== Given passage ==
Hello all,
I am trying to call cuBLAS library device routines from openacc parallel regions in C. My proof-of concept code is not compiling, and my trials has lead me to the following information and code :
- I understand that i need to link to the cublas_device and cudadevrt.
linking to cublas_device only works if I use the second API version of cublas.
the second API version of cublas needs declaring a cublascontext handle. :
However, the use of cublas context handle is generating errors during compilation.
here is my current code.the compilation output follows that :
#include <stdio.h>
#include <stdlib.h>
#include <unistd.h>
#include <cuda_runtime.h>
#include <cublas_v2.h>
#pragma acc routine (cublasSaxpy) seq
#pragma acc routine (cublasCreate) seq
#pragma acc routine (cublasDestroy) seq
int main(int argc, char **argv) {
float *x, *y, alpha = 2, *ptr_alpha;
ptr_alpha = α
int n = 1 << 20, i;
x = (float*) malloc(n * sizeof(float));
y = (float*) malloc(n * sizeof(float));
#pragma acc data create(x[0:n]) copyout(y[0:n]) copyin(ptr_alpha[0:1])
{
#pragma acc kernels
{
#pragma acc loop independent
for (i = 0; i < n; i++) {
x[i] = 1.0f;
y[i] = 0.0f;
}
}
#pragma acc parallel num_gangs(1)
{
cublasHandle_t cnpHandle;
int status;
status = cublasCreate(&cnpHandle);
if (CUBLAS_STATUS_SUCCESS == status) {
/* Perform operation using cublas */
cublasSaxpy(cnpHandle, n, ptr_alpha, x, 1, y, 1);
cublasDestroy(cnpHandle);
}
}
}
fprintf(stdout, "y[0] = %f\n", y[0]);
free(x);
free(y);
return 0;
}
the output I am getting from pgi is :
PGCC-S-0107-Struct or union cublasContext not yet defined (callcublas3.c: 16)
PGCC-S-0155-Cannot determine bounds for array cnpHandle (callcublas3.c: 47)
PGCC-S-0155-Cannot determine bounds for array cnpHandle (callcublas3.c: 47)
PGCC-S-0155-Cannot determine bounds for array cnpHandle (callcublas3.c: 47)
The compilation command I am using is :
pgc++ -Minfo=all -Mcuda -ta=tesla:cc35,cuda5.5 -I ~/installed/pgi/linux86-64/2014/cuda/5.5/include -L ~/installed/pgi/linux86-64/2014/cuda/5.5/lib64 callcublas3-2.c -lcublas_device -lcudadevrt
I was able to eliminate the error about cnpHandle bounds by defining the handle outside the ACC data regeion and copying it using [:1] . but i couldn’t fix the error about the cublas contex yet . it also seems strange to me that pgi is trying to copy the cnpHandle as it is being declared inside the parallel region.
is it possible to get around this error ?.
I am thinking that maybe compiling a wrapper device function via nvcc and calling it from ACC would work. but I am wondering if it can be done plainly in that code without a wrapper.
Thank you.

== Exercise requirements ==
1: Does the forum post about calling cuBLAS from OpenACC agree with each statement here? Reply yes or no for each one, and quote exactly the words that decide it.
(a) The proof-of-concept code compiles without trouble.
(b) The second API version of cublas requires a cublascontext handle to be declared.
(c) The error about the cnpHandle bounds went away once the handle was defined inside the ACC data region.
2: Using the forum post about calling cuBLAS from OpenACC, answer these questions.
(a) Which two libraries does the writer understand must be linked to?
(b) What value is alpha given in the code?
(c) With which tool might a wrapper device function be compiled?

== Data to examine ==
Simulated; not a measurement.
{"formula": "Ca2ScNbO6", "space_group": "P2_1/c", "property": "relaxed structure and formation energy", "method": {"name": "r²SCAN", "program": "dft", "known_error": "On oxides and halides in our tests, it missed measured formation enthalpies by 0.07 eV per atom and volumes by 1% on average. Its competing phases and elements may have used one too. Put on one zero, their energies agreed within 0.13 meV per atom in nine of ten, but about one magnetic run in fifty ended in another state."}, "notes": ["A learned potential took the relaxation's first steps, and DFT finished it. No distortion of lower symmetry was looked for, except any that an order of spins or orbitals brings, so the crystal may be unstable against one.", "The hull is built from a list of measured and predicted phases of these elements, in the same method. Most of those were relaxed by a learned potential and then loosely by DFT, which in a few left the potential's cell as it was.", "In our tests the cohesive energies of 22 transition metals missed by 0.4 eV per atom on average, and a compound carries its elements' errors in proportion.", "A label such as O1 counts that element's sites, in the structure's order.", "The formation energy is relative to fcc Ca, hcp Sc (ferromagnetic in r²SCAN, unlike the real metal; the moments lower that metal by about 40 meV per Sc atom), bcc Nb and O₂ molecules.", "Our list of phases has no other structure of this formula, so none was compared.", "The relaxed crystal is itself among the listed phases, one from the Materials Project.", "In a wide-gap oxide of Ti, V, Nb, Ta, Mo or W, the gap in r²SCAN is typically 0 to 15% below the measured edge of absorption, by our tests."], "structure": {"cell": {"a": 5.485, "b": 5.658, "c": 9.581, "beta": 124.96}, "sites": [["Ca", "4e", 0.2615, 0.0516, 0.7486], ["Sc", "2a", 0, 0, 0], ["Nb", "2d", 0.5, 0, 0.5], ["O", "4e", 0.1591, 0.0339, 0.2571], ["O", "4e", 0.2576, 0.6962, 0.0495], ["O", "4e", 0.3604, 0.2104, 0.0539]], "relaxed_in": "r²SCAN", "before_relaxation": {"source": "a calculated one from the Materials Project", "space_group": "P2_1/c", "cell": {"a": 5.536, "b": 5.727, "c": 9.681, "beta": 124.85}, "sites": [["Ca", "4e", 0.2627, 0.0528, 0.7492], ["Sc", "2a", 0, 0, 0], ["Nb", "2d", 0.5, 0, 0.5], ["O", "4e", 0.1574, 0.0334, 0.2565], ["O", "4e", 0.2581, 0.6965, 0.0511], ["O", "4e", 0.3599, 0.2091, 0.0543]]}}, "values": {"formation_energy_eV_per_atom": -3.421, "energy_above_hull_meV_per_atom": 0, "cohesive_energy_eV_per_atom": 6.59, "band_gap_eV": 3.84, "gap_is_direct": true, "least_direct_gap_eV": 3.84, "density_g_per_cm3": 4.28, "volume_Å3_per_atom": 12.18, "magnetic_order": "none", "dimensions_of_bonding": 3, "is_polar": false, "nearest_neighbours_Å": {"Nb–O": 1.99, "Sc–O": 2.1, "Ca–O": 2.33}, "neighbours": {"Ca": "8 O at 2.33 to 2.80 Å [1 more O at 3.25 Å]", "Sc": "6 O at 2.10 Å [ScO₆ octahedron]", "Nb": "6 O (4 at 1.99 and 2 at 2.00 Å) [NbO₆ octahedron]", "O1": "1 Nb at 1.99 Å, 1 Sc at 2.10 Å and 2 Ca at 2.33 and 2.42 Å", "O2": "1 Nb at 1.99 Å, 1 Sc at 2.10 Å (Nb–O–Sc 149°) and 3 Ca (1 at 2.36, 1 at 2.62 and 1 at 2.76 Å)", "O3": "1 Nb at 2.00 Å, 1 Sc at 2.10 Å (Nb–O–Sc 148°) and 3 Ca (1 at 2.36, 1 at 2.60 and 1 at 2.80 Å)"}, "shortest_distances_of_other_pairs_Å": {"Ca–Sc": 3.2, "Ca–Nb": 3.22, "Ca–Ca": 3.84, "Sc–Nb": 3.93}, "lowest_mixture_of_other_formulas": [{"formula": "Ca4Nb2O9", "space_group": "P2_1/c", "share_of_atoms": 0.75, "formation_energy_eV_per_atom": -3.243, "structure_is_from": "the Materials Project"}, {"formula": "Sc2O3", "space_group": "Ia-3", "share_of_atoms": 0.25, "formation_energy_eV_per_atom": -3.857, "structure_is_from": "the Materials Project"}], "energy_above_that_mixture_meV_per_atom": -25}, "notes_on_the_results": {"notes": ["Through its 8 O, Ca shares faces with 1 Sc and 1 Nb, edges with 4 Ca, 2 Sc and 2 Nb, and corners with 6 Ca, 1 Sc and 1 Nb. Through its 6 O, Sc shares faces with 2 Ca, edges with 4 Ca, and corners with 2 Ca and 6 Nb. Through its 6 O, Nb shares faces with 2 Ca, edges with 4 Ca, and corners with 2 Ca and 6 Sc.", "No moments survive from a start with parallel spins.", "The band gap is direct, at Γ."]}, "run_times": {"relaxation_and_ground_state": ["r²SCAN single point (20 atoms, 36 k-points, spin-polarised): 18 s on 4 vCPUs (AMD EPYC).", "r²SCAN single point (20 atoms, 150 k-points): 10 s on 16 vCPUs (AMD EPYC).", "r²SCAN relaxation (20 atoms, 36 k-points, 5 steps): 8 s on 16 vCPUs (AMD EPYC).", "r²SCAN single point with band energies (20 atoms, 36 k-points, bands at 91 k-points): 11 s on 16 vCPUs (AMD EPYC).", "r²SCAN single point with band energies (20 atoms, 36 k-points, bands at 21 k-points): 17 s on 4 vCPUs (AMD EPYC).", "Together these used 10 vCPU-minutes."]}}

...

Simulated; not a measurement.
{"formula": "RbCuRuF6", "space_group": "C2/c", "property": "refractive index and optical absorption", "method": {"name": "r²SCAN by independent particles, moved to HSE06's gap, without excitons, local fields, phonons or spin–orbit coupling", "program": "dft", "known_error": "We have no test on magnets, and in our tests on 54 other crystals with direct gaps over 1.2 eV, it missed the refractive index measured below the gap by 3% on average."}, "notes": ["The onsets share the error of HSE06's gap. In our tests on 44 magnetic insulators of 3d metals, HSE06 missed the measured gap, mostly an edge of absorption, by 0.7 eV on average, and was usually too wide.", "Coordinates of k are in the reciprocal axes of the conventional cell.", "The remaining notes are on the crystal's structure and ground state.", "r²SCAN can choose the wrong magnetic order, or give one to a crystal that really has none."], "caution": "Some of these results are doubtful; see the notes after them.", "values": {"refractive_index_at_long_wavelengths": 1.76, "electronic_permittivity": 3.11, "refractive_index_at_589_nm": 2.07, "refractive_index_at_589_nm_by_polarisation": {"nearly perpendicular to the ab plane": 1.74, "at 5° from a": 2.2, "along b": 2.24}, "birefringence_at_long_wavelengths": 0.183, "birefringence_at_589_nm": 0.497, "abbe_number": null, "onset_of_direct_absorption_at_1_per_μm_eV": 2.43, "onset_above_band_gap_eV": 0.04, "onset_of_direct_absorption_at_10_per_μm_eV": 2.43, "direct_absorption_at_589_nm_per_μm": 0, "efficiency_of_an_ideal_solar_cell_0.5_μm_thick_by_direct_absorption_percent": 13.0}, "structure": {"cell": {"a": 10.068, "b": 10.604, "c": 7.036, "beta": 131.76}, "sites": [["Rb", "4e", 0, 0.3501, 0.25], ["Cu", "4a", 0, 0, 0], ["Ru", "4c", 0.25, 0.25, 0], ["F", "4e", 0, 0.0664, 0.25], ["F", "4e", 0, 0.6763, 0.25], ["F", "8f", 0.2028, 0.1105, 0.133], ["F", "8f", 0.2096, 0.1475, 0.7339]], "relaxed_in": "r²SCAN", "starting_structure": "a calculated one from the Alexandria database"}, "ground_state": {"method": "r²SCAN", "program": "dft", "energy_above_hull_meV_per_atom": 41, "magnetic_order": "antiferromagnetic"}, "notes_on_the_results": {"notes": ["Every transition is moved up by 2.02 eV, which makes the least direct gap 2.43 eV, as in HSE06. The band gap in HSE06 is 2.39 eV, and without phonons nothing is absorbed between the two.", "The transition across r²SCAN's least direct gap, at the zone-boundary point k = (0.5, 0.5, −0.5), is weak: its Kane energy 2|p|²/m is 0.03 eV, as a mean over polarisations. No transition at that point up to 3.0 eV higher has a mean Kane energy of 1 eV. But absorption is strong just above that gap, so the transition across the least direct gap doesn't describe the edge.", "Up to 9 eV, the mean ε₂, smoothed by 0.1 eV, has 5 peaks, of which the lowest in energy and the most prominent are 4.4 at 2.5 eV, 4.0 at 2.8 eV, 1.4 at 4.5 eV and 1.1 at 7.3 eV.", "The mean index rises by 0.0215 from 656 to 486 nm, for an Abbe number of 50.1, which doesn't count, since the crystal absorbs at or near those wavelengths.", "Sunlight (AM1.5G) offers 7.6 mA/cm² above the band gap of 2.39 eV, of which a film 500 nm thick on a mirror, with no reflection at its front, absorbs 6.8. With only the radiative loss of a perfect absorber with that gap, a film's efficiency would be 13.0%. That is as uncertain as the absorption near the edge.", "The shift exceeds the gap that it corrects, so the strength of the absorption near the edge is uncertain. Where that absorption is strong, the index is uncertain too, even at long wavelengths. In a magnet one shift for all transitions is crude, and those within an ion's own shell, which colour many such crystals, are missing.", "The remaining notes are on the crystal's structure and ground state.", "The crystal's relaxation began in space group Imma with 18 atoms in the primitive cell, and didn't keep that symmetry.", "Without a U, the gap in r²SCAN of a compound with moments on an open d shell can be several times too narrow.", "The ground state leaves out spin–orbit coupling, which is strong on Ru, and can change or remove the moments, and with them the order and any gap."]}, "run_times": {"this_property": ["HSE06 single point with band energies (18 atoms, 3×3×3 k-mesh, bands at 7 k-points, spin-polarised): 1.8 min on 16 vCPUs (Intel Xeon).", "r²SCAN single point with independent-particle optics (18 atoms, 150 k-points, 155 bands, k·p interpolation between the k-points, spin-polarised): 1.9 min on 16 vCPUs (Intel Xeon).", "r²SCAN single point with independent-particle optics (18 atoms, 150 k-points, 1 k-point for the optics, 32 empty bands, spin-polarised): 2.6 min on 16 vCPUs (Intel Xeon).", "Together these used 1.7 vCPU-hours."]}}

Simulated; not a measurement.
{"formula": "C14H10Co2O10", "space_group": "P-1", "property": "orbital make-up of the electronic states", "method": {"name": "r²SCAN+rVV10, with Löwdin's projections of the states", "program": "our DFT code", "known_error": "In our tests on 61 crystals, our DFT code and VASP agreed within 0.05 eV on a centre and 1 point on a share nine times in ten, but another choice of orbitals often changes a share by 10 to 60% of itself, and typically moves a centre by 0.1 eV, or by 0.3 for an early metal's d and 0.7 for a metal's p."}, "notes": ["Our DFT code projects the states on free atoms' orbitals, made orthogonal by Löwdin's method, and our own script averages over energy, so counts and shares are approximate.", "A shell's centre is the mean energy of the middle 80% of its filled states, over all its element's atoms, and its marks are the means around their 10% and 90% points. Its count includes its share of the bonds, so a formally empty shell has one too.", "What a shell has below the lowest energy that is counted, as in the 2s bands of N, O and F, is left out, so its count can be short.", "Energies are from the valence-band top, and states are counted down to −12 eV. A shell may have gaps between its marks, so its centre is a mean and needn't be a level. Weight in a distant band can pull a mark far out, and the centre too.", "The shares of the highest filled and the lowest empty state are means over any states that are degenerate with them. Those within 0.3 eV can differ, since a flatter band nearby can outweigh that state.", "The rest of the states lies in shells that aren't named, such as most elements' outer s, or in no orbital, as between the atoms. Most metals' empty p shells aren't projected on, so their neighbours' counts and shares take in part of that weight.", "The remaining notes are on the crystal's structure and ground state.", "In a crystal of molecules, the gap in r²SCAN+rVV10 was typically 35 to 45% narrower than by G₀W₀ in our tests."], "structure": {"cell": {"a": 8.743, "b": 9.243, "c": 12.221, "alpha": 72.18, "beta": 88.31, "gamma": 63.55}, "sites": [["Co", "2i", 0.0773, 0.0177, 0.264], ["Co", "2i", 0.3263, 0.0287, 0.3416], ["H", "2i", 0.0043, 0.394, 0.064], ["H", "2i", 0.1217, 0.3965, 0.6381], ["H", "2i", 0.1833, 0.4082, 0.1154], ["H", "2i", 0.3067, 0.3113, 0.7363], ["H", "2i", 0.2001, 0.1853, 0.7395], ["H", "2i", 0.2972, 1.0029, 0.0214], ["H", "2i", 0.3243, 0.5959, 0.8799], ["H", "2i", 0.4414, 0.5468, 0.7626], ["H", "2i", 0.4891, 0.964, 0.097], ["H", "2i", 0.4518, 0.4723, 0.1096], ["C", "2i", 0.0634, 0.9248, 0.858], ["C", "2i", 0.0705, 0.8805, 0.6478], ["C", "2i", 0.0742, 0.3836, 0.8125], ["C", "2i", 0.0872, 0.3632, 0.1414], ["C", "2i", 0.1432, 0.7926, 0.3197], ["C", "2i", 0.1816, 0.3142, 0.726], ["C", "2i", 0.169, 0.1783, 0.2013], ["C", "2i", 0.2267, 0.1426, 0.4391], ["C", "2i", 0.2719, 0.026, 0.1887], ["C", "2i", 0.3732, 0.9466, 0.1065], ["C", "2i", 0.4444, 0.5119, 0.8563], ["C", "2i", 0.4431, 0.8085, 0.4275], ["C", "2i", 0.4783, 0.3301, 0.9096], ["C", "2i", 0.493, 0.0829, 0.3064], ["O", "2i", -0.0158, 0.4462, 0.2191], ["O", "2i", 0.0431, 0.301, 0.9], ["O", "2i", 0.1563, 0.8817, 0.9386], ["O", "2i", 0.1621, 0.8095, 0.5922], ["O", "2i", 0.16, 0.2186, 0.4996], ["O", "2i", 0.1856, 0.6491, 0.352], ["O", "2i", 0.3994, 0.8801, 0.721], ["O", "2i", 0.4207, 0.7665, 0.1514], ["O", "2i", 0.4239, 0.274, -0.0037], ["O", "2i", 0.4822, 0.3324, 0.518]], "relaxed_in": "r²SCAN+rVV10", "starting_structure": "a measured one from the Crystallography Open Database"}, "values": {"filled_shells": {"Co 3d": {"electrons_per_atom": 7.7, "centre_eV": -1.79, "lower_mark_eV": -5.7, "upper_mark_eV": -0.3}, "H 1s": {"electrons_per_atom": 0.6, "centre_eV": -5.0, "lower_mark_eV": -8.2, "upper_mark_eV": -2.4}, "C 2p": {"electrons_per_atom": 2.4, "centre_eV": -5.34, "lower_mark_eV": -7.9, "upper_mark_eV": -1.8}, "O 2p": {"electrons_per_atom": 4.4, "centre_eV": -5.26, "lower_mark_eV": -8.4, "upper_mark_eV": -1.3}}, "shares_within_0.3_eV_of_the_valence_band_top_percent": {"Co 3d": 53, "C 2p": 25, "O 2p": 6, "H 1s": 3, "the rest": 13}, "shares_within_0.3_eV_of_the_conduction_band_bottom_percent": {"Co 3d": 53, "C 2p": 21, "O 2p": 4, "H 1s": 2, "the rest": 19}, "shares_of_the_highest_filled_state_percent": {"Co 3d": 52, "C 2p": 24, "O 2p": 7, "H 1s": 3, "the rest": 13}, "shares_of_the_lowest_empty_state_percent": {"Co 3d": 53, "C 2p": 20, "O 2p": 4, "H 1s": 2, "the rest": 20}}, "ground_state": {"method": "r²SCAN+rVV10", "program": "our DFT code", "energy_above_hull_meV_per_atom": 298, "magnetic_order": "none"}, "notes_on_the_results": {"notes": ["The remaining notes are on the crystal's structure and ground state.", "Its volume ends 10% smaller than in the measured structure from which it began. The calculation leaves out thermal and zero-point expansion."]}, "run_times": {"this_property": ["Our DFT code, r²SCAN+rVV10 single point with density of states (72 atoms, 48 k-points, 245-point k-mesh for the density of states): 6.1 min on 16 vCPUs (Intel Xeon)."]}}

* * *

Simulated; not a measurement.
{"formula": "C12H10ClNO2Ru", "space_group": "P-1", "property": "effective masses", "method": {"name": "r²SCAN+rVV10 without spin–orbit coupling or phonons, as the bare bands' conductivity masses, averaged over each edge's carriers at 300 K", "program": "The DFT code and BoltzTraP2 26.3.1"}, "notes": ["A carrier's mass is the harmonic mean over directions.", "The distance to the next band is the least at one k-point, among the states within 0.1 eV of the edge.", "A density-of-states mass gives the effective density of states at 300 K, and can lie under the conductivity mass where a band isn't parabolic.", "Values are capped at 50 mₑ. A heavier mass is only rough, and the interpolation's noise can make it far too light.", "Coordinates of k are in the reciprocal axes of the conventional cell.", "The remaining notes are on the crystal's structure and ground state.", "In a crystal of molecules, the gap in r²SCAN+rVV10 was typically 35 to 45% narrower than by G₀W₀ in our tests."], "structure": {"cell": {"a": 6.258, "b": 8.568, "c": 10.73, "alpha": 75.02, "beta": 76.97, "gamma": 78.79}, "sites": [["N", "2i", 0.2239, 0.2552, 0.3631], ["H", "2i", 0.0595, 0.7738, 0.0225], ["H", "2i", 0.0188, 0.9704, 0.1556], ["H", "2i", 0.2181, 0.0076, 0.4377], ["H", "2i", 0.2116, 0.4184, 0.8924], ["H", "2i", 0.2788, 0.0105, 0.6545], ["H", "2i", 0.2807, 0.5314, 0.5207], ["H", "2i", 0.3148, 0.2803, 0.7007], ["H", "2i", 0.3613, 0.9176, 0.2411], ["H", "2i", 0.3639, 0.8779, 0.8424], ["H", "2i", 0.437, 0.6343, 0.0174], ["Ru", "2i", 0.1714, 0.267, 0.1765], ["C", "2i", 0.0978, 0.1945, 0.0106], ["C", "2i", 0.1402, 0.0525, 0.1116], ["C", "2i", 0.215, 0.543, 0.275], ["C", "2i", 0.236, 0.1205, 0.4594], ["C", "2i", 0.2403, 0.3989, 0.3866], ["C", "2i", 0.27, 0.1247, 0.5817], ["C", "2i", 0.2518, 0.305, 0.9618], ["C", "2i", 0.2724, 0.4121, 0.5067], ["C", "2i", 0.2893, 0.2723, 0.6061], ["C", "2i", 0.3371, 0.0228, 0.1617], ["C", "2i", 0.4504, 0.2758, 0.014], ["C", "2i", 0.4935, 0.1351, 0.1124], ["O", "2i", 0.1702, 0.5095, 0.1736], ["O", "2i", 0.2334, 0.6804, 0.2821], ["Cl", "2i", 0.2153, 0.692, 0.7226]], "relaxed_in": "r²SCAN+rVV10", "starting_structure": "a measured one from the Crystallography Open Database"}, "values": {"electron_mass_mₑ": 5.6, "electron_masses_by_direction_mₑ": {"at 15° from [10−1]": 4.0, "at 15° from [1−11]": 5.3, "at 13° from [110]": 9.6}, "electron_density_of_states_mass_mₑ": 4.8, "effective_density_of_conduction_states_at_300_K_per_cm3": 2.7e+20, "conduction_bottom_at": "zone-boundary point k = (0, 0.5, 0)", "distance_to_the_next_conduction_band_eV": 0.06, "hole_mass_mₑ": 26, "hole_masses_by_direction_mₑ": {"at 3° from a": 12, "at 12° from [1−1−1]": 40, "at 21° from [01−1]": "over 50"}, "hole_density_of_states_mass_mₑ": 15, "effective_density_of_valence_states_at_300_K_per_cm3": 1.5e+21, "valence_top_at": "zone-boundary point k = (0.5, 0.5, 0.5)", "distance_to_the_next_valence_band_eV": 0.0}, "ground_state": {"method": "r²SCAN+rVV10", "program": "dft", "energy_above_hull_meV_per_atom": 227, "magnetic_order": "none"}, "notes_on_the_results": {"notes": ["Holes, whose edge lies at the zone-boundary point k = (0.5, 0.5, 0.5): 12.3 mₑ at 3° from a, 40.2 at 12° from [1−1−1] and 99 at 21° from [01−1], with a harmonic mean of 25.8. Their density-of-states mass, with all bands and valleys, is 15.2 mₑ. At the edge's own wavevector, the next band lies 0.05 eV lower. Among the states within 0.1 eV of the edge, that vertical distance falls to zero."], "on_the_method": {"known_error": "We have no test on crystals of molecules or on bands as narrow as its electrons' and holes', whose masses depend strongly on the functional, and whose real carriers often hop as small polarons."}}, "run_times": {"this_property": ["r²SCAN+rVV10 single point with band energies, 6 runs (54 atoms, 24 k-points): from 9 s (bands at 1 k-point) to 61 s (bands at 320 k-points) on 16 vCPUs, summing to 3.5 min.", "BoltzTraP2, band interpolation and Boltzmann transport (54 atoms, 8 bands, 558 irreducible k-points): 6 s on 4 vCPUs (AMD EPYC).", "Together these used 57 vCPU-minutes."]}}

== Solutions per task ==
1:
(a) No: "My proof-of concept code is not compiling"
(b) Yes: "the second API version of cublas needs declaring a cublascontext handle."
(c) No: "by defining the handle outside the ACC data regeion"

2:
(a) cublas_device and cudadevrt
(b) 2
(c) nvcc